Acid mine drainage – alternative water supply for fracking operations
Today we speak to Carolyn Kotsol, CEO and President of Winner Water Services, about water usage in hydraulic fracturing and how using purified water from abandoned mines, known as ‘acid mine drainage’ can have a positive environmental impact.
Monica Thomas (Shale Gas International): Winner Water Services takes acid mine drainage and purifies it to a degree where it can be used for hydraulic fracturing operations. So, to begin with: can you explain what acid mine drainage is? Where exactly does it come from?
Carolyn Kotsol (Winner Water Services): Acid mine drainage is from coalmines and other mining industries, some of these could be mines that have been closed for decades. After mines have been closed they still leach out components form the mine, these components could be sulphates or metals; iron, manganese, magnesium, aluminium.
All of the materials that leach out from those mines end up going into water streams as the earth produces. It’s in those water streams that we find what we call ‘acid mine drainage’, because it is a drain really, from these closed mines. It could be from active mines as well, but it’s primarily closed mines, where that water is secreting from the earth and it’s causing problems.
It contaminates aquatic systems, so the fish and turtles and other aquatic species have contaminated water around them, oxygen is no longer able to be in the water streams and those species are exposed to some danger because of it.
Another problem with acid mine drainage can be seen in streams as they are produced across the earth. It looks like they are heavily coloured, with orange or dark red material – that’s primarily iron – magnesium and aluminium can turn the area around the stream white, so you can see it as well. Some things you can’t see, like sulphates or the other metals, but we know it’s there and it’s causing problems to the aquatic species.
So that’s basically what acid mine drainage is, material that is excreting from old mines and causing these high metals and other materials to contaminate the water stream.
MT: And is it a particularly bad problem in Pennsylvania, or is it a problem that is more widespread?
CK: It’s really focused on the areas where mining was prevalent, so of course Pennsylvania, West Virginia, portions of Ohio, Kentucky, Virginia – the Appalachian region. But there is another area out west that also suffers from this, and it’s Colorado.
Now the mines out there they may not have been coalmines, they may have been gold or silver, or other metals that they were mining there. But those mines are still going to secrete a lot of the minerals from the earth, so Colorado, Idaho, Montana, in that region of the Rocky Mountains, they also see some acid mine drainage from the mines that were closed several decades ago.

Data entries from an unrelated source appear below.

DFT results

A (110) slab of Mo1 Nb3 W4 (P4mm) (6.7 Å film) was studied in GGA-PBEsol, where its work function equals 4.75 eV. Within HSE06 hybrid DFT, a (10-11) slab of Ba4 In1 Zn2 (R-3m) (14.6 Å film) is found to have a work function of 2.28 eV.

Simulation summary

second transition state for Ge–O bond cleavage by aqueous F⁻ in the GeO₂ cluster model Ge(OH)₃-OGe(OH)₃, 3 further explicit waters, etchant at 1 mol/L, associative path; at this point: Ge-O breaks | B3LYP-D4/C-PCM | internuclear distance of the scissile Ge–O bond to the leaving group: 2.765 Å | modulus of the imaginary frequency ω_i: 94 cm^-1
Si(100)-(2×1) with Cl-saturated dimers (1 Cl on each dimer Si), one impact of a neutral 50 eV Ar atom, incident at 75° from the normal, on a line that passes 0.97 Å from Cl 1.9 Å above the top and 0.70 Å from Cl 1.9 Å above the top, slab at 0 K, at the moment of the greatest force on the projectile | r2SCAN+rVV10 on r2SCAN geometries (remark: not checked against measurements; one trajectory, not a mean) | relative potential energy (reference: substrate at rest, projectile far from the surface): 6.23 eV
TiBr₄ + CH₃OH → Ti(CH₃O)Br₃ + HBr TS (protolysis, gas phase), on the singlet potential energy surface | ωB97X-D3(BJ) | H-Br distance (forming bond): 1.59 Å | Mayer bond order of the developing hydrogen–bromine bond: 0.64
saddle point for the gas-phase SnCl₄ + BH₃ → SnHCl₃ + BH₂Cl ligand-exchange reaction, on the singlet potential energy surface | ωB97X-D3(BJ) | B-Cl distance (forming bond): 2.01 Å | Mayer bond order of the developing boron–chlorine bond: 0.72
HI on β-Si₃N₄(0001) with surface coverages of 6.0 NH₂/nm² and 6.0 NH/nm², intact molecule, surface coverage 0.67 nm^-2 | HSE06-D3//r2SCAN+rVV10 (remark: not checked against measurements; at best metastable, as a reacted form is lower in r2SCAN+rVV10) | adsorption energy E_ads (negative = exothermic): -0.34 eV
4H-SiC, Zn dopant on a Si site (ZnSi), 4H polytype, charge -1, spin 1/2, on the hexagonal site of Si, about Cs symmetry, nucleus: C with 3 Si at 1.82 to 1.83 Å and 1 Zn at 2.00 Å, 3.35 Å from the atom with the most spin, mean of 2 alike | HSE | ¹³C hyperfine A-tensor eigenvalue closest to zero: 0.09 MHz | principal ¹³C hyperfine coupling constant of intermediate magnitude: 0.57 MHz | principal ¹³C hyperfine coupling constant of largest magnitude: 21.7 MHz | core spin-polarisation contribution to the ¹³C Fermi contact term: -8.05 MHz
tetragonal LaRhAs in I4₁md, cell and coordinates from the r²SCAN meta-GGA | r2SCAN + spin-orbit coupling | (ρ₀λ)_a, constant mean free path: 19.0 ×10⁻¹⁶ Ω m² | c-axis ρ₀λ figure of merit in the constant-mean-free-path approximation: 31.4 ×10⁻¹⁶ Ω m² | resistivity-mean free path product ρλ in the constant-λ approximation (from the orientationally averaged conductivity): 21.9 ×10⁻¹⁶ Ω m²
isolated system of one neutral chromium atom and one neutral niobium atom, lowest-lying state found, measured from the free-atom dissociation limit | scalar-relativistic r2SCAN (remark: not checked against measurements) | pair potential V(r) at r = 0.6 Å: 920.8 eV | pair potential V(r) at r = 0.7 Å: 525.8 eV | pair potential V(r) at r = 0.8 Å: 293.2 eV | pair potential V(r) at r = 0.9 Å: 166.3 eV | pair potential V(r) at r = 1 Å: 95.78 eV | pair potential V(r) at r = 1.1 Å: 55.02 eV
rhombohedral InGaZnO₄ (R3m) with W substituting for 11.1% of the Zn (1.4×10²¹ dopants per cm³), gallium and zinc occupying different crystal layers, neutral dopant superlattice, r2SCAN cell parameters of the undoped host, site symmetry m (C_s), SOC excluded | HSE06 on r2SCAN geometries (remark: not checked against measurements) | carrier group velocity at the Fermi surface divided by that of the pristine host band, corrected for the array's zone folding: 1.04 | spectral weight retained by the unfolded band at E_F: 96 % | tungsten admixture in the band at the Fermi energy: 1.5 % | pre-doping band weight on the replaced atom at E_F: 1.2 %
gas-phase ion-pair formation e⁻ + Hf(NMe2)2(OiPr) → Hf(NMe2)(OiPr)⁺ + NMe2⁻ + e⁻ | ωB97M-V//ωB97X-D3(BJ) (remark: not checked against measurements) | thermodynamic threshold (T = 0 K): 9.10 eV
gaseous ZrClBr2, name: dibromochlorozirconium | ωB97M-V//ωB97X-D3(BJ) (remark: a ground state's spin is unsure) | Zr 4d character of the excess-electron orbital in the relaxed anion: 83 % | Br 4p character of the excess-electron orbital in the relaxed anion: 11 % | excess-electron orbital weight outside the occupied free-atom shells (relaxed anion): 6 % | RMS radius of the excess-electron orbital in the relaxed anion: 1.6 Å
gas-phase dissociative ionization e⁻ + Hdmae → (CH3)2NCH2CH2 + OH⁺ + 2 e⁻, parent molecule: 2-dimethylaminoethanol | r2SCAN-D4//ωB97X-D3(BJ) | thermodynamic threshold (T = 0 K): 16.77 eV
SiOCH model surface of methylated a-SiO₂ (2.8 Si-CH₃/nm², 1.4 OH/nm²), reaction OH* + toluidine → C7H8N* + H2O (toluidine = p-toluidine), 1.45 nm² surface unit cell, gas-phase pressure of 10 Pa | transition-state theory on rev-vdW-DF2//r2SCAN+rVV10 (remark: this method missed its lab check on sticking probabilities; one patch of a glass that a learned potential made; the slab may have a lower form) | log10 of the net rate per site in s⁻¹ at 150 °C, ignoring competing reactions: -12.9 | log10 of the net rate per site in s⁻¹ at 250 °C, ignoring competing reactions: -10.9 | log10 of the net rate per site in s⁻¹ at 350 °C, ignoring competing reactions: -9.5 | log10 of the net rate per site in s⁻¹ at 450 °C, ignoring competing reactions: -8.4
isolated system of one neutral argon atom and one neutral technetium atom, lowest-energy electronic state found | scalar-relativistic r2SCAN | ε_HOMO(R = 2 Å): -3.69 eV | ε_HOMO(R = 2.2 Å): -3.72 eV | ε_HOMO(R = 2.4 Å): -3.53 eV | ε_HOMO(R = 2.6 Å): -3.45 eV | ε_HOMO(R = 2.8 Å): -3.44 eV | ε_HOMO(R = 3 Å): -3.46 eV
gas-phase reaction PBr2 → PBr + Br | r2SCAN-D4//PBE0-D3(BJ) | bond-breaking enthalpy at 298 K: 268.9 kJ/mol
splitting of the Si–O linkage of Si(OSiH₃)₂(NH₂)-OSiH₃ (a molecular model of silicon oxynitride) by the F⁻ anion in aqueous media, 3 additional explicit H₂O, etchant at 1 mol L⁻¹, associative reaction path | r2SCAN-D4/SMD//B3LYP-D4 (remark: this method missed its lab check) | ΔG‡ at 25 °C (maximum rise in G from the reactants or any prior minimum): 64.3 kJ/mol | per-bond log10 TST rate (rate in s⁻¹) for 1 M etchant at T = 25 °C: 1.5
the gas-phase dissociative electron attachment e⁻ + NSi2H6 → SiH3N + SiH3⁻, parent molecule: disilylaminyl radical | CCSD(T)//ωB97X-D3(BJ) (remark: not checked against measurements) | thermodynamic threshold (T = 0 K): 2.64 eV
1L α-In₂Se₃, at +1% biaxial strain, uniform polarization reversal at fixed lattice, starting with the fourfold metal below and sixfold above, s is the path length over all atoms | r2SCAN+rVV10 (remark: not checked against measurements) | height of the middle anion above the metals' mean at s = 0.27 Å: 0.41 Å | height of the middle anion above the metals' mean at s = 0.55 Å: 0.40 Å | height of the middle anion above the metals' mean at s = 0.83 Å: 0.36 Å | height of the middle anion above the metals' mean at s = 1.05 Å: 0.33 Å | height of the middle anion above the metals' mean at s = 1.31 Å: 0.28 Å | height of the middle anion above the metals' mean at s = 1.58 Å: 0.23 Å
Ni(CH2CHCH2)Cp adsorbed on Al/Ni-terminated NiAl(110) | detailed balance with unit sticking on rev-vdW-DF2 (remark: this method missed its lab check on binding energies) | log10 k_des(200 °C) in s⁻¹: 10.8 | log10 k_des(300 °C) in s⁻¹: 11.7 | log10 k_des(400 °C) in s⁻¹: 12.4
monoclinic ScAl₇N₈ in Cm, Ga dopant on a Sc site (GaSc), ordered compound, μ_i set to the pure elements | r2SCAN with HSE06 band edges (remark: not checked against measurements) | formation energy ΔE_f with the Fermi level at the center of the bandgap: 1.71 eV | equilibrium charge state for a mid-gap Fermi level: 0.00 e
H interstitial near the m-HfO₂(001)/a-SiO₂ interface, in monoclinic HfO₂, 2.3 Å from interface 2, bonded to 1 O in the +1 charge state and to 2 Hf in the -1 charge state | HISS (remark: one site in one model; shallow levels aren't counted; its depth differs with its charge) | lowest-energy charge state with the Fermi level at the valence-band maximum of monoclinic HfO₂: 1 e | lowest-energy charge state with E_F at the CBM of monoclinic HfO₂: -1 e
formation of surface-bound C₆H₆ and O from adsorbed cyclo[CH(O)CHCHCHCHCH] on Ru(101̄1) | rev-vdW-DF2 (remark: not checked against measurements) | ΔE of reaction with adsorbates at infinite separation: -1.16 eV
amorphous In-Zn oxide (In:Zn = 1:1), O atom (of a hydroxyl; neighbours Zn at 1.97 Å (which has 4 O), Zn at 2.06 Å (4 O), Zn at 2.46 Å (5 O); H at 1.024 Å; 1.02 Å from the defect) at interstitial H (charge +1; as a hydroxyl; nearest metals Zn at 2.2 Å, Zn at 2.3 Å, In at 2.4 Å, Zn at 2.8 Å and In at 2.9 Å) | LAK ΔSCF on r2SCAN geometries (remark: a learned potential made the glass; without the cell's charged background, about 0.2 eV higher per unit of positive charge) | ΔE_B(O 1s) with respect to the pristine-film O average: 0.75 eV
the second transition state in the aqueous oxidation of the Si-Ge bond of Si(OSiH3)3-GeH3 (a cluster model of SiGe under its native oxide) by H2O2, 3 further explicit waters, etchant at 1 mol/L, multistep oxidation; at this point: Ge-O forms, Si-Ge breaks, O-O breaks and 2 H transfers | B3LYP-D4/C-PCM | internuclear distance of the scissile Si–Ge bond to the leaving group: 2.466 Å | modulus of the imaginary frequency ω_i: 568 cm^-1
gas-phase ion-pair formation e⁻ + GaCl2(NEt2) → GaCl(NEt2)⁺ + Cl⁻ + e⁻ | r2SCAN-D4//ωB97X-D3(BJ) (remark: not checked against measurements) | thermodynamic threshold (T = 0 K): 7.45 eV
the gas-phase reaction TeEtCl → TeCl + Et | PBE0-D3(BJ) (remark: spin-orbit coupling is treated only roughly) | bond-breaking enthalpy at 298 K: 210.2 kJ/mol | ΔS of reaction at T = 298 K and p = 1 bar: 162 J/(mol K)
cubic RhAl in Pm3̄m, isolated [100] nanowire with a diameter of 1.46 nm, made, 38 atoms per unit cell, composition Al₁₉Rh₁₉ | r²SCAN (remark: this method missed its lab check on elements' work functions) | Φ: 4.16 eV
monoclinic HfZrO₄ in Pc, Pt dopant on a Hf site (PtHf), net magnetization 0 μB (q = -2), 1 μB (q = -3), metastable geometry for q = -2 | HISS (remark: it has rearranged away from the named sites; one charge is never the lowest (negative U); such values missed their lab check) | Franck–Condon relaxation energy in charge state -2 after a vertical transition from charge state -3: 1.92 eV | S_HR in charge state -2, from the geometry of charge state -3: 44 | energy of the effective phonon mode at charge -2, 1D configuration coordinate for the -2/-3 transition: 41 meV | Franck–Condon relaxation energy in charge state -3 after a vertical transition from charge state -2: 1.89 eV | S_HR in charge state -3, from the geometry of charge state -2: 61 | energy of the effective phonon mode at charge -3, 1D configuration coordinate for the -2/-3 transition: 28 meV
monoclinic HfO2 in P21/c, In on Hf's site next to Si on Hf's site, charge -1, C1 symmetry | RPBE at r2SCAN's lattice | average Si–O bond length over 2 bonds to the defect Si: 1.658 Å
clean (100) surface of TiN, surface Ti atom (bonded to 5 N, and to Cl of the adsorbate; 0.1 Å below the adsorbate-free surface's top heavy atom; one of 2 alike) beside the adsorbed product of the step HfCl3* → HfCl2* + Cl* (earlier: HfCl4 dissociates at its bond to Cl), adsorption density 0.86 nm⁻² | r2SCAN ΔSCF on r2SCAN+rVV10 geometries (remark: its lab check passed, but had no case like this; the product may have lower forms) | ΔE_B(Ti 2p3/2) relative to the substrate line: 0.06 eV | initial-state Ti 2p3/2 chemical shift referenced to the substrate signal: 0.12 eV | core-hole screening contribution to the Ti 2p3/2 BE shift relative to the substrate signal: -0.06 eV
C in Fd-3m, interstitial Fe, charge +1, 1 unpaired electron, no free-carrier scattering, 1e20 defects/cm³ | HSE06 (partly with r2SCAN force constants) + T-matrix and Boltzmann transport (remark: the same calculation in r2SCAN missed its lab check on dopants that give free carriers; leaves out scattering by the defect's spin or reorientation; from a small supercell, whose images affect the defect strongly) | LTC at 300 K with the defect modelled as massless and altering only the interatomic force constants: 494 W m-1 K-1
BCl3 adsorbed on bare W(110), coverage 0.88 per nm², intact | vdW-DF2 (remark: at best metastable, as a reacted form is lower in r2SCAN+rVV10) | shortest bond length between an B atom of the adsorbate and an W atom of the surface: 2.43 Å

MT: That seems like a big environmental problem, doesn’t it?
CK: Yes, it is a big environmental problem and what’s interesting as well is; in the Appalachian area they see a lot more rainfall than they do out in the western states, therefore what we see happening there is some of the acid mine drainage could be diluted down if you have a really wet spring or fall, or a lot of snowfall over wintertime. But when you go out west, where they struggle to get water, it becomes a different type of problem just because of the environmental precipitation. But it certainly is a widespread problem.
MT: So your company takes this highly-contaminated water and you purify it so it can be used in fracking. But fracking is – or is perceived to be at least – a very dirty operation. So one would be excused in thinking that if we’re going to pump all that water into the ground, it doesn’t really matter whether it’s clean or dirty. But this is not the case, is it?

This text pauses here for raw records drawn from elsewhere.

| Crystal | Space group | Functional | Magnetization [T] | Spin polarization ratio at the Fermi level [%] |
|---|---|---|---|---|
| TiCoNi2 | I4/mmm | r2SCAN | 0.39 | -14 |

Computed values

[r2SCAN meta-GGA] hexagonal close-packed Ru, (10-11) surface plane, 6.1-Å-thick slab: surface energy = 3.2 J m-2
[PET-OMAD-S (machine-learned potential)] Y6Rh4Zn3Au3 (space group Amm2): volume per atom = 20 Å³ per atom
[PET-MAD-S 1.6 (machine-learned potential)] AuCuTeSe3 (space group P2_1/m), bismuth incorporated on the tellurium sublattice (Bi_Te), 1 out of 8: substitutional energy = 0.8 eV
[r2SCAN meta-GGA] Nb3Pd (space group Cmmm): volume per atom = 17 Å³ per atom
[EV93] MgTeMoO6 (space group P2_12_12) (remark: doubtful): electron band mass = 1.75 m0
[r2SCAN meta-GGA] SrAu5Zn, thin (100)-oriented layer, thickness ≈ 11 Å, Pd substituted for the outermost Au: electron work function = 4.1 eV
[GAM] KLiO (space group Cmce), (010) surface plane, 9.5-Å-thick slab (remark: doubtful: it includes the strain energy of another functional's geometry): surface energy = 0.8 J m-2
[r2SCAN meta-GGA] SrAg2Te2 (space group P-3m1), (11-20) surface plane, 11.6-Å-thick slab: surface energy = 0.4 J m-2
[HSEsol] NiPtBi2O8 (space group P2/m), antimony incorporated on the bismuth sublattice (Sb_Bi), 1 out of 4: total magnetization of the cell = 4 μ_B, largest atomic spin magnetic moment = 1.720 μ_B
[HSE06 hybrid DFT] orthorhombic PtSi (space group Pnma), Pb substituting for Si, 25% Pb: near-Fermi-level density of states (DOS, window half-width ≈ 0.4 eV) = 0.238 states/eV per atom
[HSE06 hybrid DFT] WMoS2Se2 (space group Pmn2_1), chromium incorporated on the tungsten sublattice (Cr_W), 1 out of 4 (remark: doubtful: it includes the strain energy of another functional's geometry): substitutional energy = 1.8 eV
[r2SCAN meta-GGA] Ca8Sb5P (space group I-4): near-Fermi-level density of states (DOS, window half-width ≈ 0.4 eV) = 0.552 states/eV per atom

Calculated properties

We ran GGA-PBEsol on Ba2ZrTiO6 (barium zirconium titanium oxide) [Amm2, orthorhombic] and found that its formation energy per atom is -3.30 eV atom⁻¹.

When WPdGe (tungsten palladium germanide) [P-62m, hexagonal] is calculated with SevenNet-0 (machine-learned potential), the formation energy per atom is -0.03 eV atom⁻¹.

We ran GGA-PBEsol on Li2NiTiS4 (lithium nickel titanium sulfide) [P2/m, monoclinic] and found that its formation energy per atom is -1.09 eV atom⁻¹.

We ran PW91 on ordered Hf0.75Ti0.25N [Cmmm, orthorhombic] (remark: doubtful: it includes the strain energy of another functional's geometry) and found that its formation energy per atom is -1.77 eV atom⁻¹.

We ran GGA-PBEsol on AgInS2 (silver indium sulfide) [Pna21, orthorhombic] and found that its formation energy per atom is -0.44 eV atom⁻¹.

When intermetallic Eu6Pd7Al16 [Fm-3m, cubic] is calculated with PBE+U, the formation energy per atom is -0.60 eV atom⁻¹.

When CoNi3B2 (cobalt nickel boride) [Fmm2, orthorhombic] is calculated with GGA-PBEsol, the formation energy per atom is -0.33 eV atom⁻¹.

We ran GGA-PBEsol on intermetallic LiInPtSn [F-43m, cubic] and found that its formation energy per atom is -0.47 eV atom⁻¹.

We ran GGA-PBE on SiSe2 [C2, monoclinic] (remark: doubtful: it includes the strain energy of another functional's geometry) and found that its formation energy per atom is -0.28 eV atom⁻¹. In the lab, SiSe2 (phase not stated) shows a formation enthalpy of -0.6136 eV/atom (single crystal, 298.15 K, fluorine combustion calorimetry).

When chalcopyrite CuAlS2 is calculated with GGA-PBE, the formation energy per atom is -0.82 eV atom⁻¹.

We ran rVV10 on SnMoS4 (tin molybdenum sulfide) [P-6m2, hexagonal] and found that its formation energy per atom is -0.49 eV atom⁻¹.

We ran GGA-PBEsol on Ba3ZrHf2O9 (barium zirconium hafnium oxide) [P-3m1, trigonal] and found that its formation energy per atom is -3.41 eV atom⁻¹.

Computed values

Q: What does r²SCAN + spin-orbit coupling give for BiCuS2 [Pnma] (remark: The undoped crystal's own electrons and holes change the coefficient by 10 μV/K or more up to 10¹⁹ per cm³ at 600 K and up to 10²⁰ at 900 K, and the second set's often at heavier doping and lower temperature too. Those values, of which some even have their sign reversed, hang on the gap, and on giving electrons and holes the same relaxation time. r2SCAN usually makes a gap too narrow. HSE06 gives these bands a gap of 1.07 eV)?
A: The Seebeck tensor component Scc at 300 K without doping is -733 μV K⁻¹, the Seebeck tensor component Scc at 600 K without doping is -342 μV K⁻¹ and the Seebeck tensor component Scc at 900 K without doping is -187 μV K⁻¹.

Task: estimate the r2SCAN result for monoclinic thulium oxyorthosilicate (Tm2SiO5) [P21/c, no. 14] (at 300 K).
Answer: 100 × F_cubic/F_harmonic at classical thermal displacements 13, four-phonon scattering as a percentage of all scattering of heat-carrying phonons 6 and 100 × κC/(κP + κC) 12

First-principles data

Q: What does rev-vdW-DF2 give for Mg3 Sb2 in P-3m1?
A: The lattice constant a is 4.570 Å and the lattice constant c is 7.255 Å.
Experiment gives it a = 4.564, c = 7.231 Å (polycrystal, powder X-ray diffraction).

Task: estimate the r2SCAN result for Cl5 K1 Pb2 in P2_1/c (remark: it relaxed far from the starting structure).
Answer: lattice constant a 8.860 Å, lattice constant b 7.987 Å, lattice constant c 12.566 Å and cell angle β 90.03 degrees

CK: That’s a good question and I have a couple of points I’d like to make. First of all, in the Appalachian region, because of all this precipitation that comes down – specifically in Pennsylvania, the Marcellus, and even Utica – there are a lot of ponds, rivers, and lakes, with fresh water available for the shale gas industry.
That water can also be potable water, it can be used for human consumption. So where we come in, is we take this non-potable water, in fact it’s a contaminated water stream, and clean it up to a point to where the hydraulic fracturing industry would like to see it, and that’s sort of the second point.
The first point is that it’s an environmental benefit to re-use a non-potable, contaminated water stream that’s been cleaned up and purified for hydraulic fracturing, in lieu of using fresh water that could be used for potable sources.
The second point is; in the hydraulic fracturing industry, the drillers and the producers on the backend of the process have their own recipe of chemicals that they use to push down into the earth to extract the gas. It’s a proprietary mixture of chemicals that they use to optimise the efficiencies of the well.
With every recipe that these folks are using in the well, they like to have a “fresh” – and I use “fresh” in quotes there – water stream to make sure that it doesn’t add any more complexity to their recipe. With the chemicals they are using, they want to have a cleaner water stream, so they know that their mix of chemicals is still intact and will still produce the efficiency that they need to get out of that well.
So it’s important that we provide them with a water stream that doesn’t interfere with their chemicals, but we also want to be kind to the environment and provide them with a water stream that we’re not taking away from human consumption. We’re truly purifying a contaminated stream and purifying it to provide them with a cleaner water stream that they can use.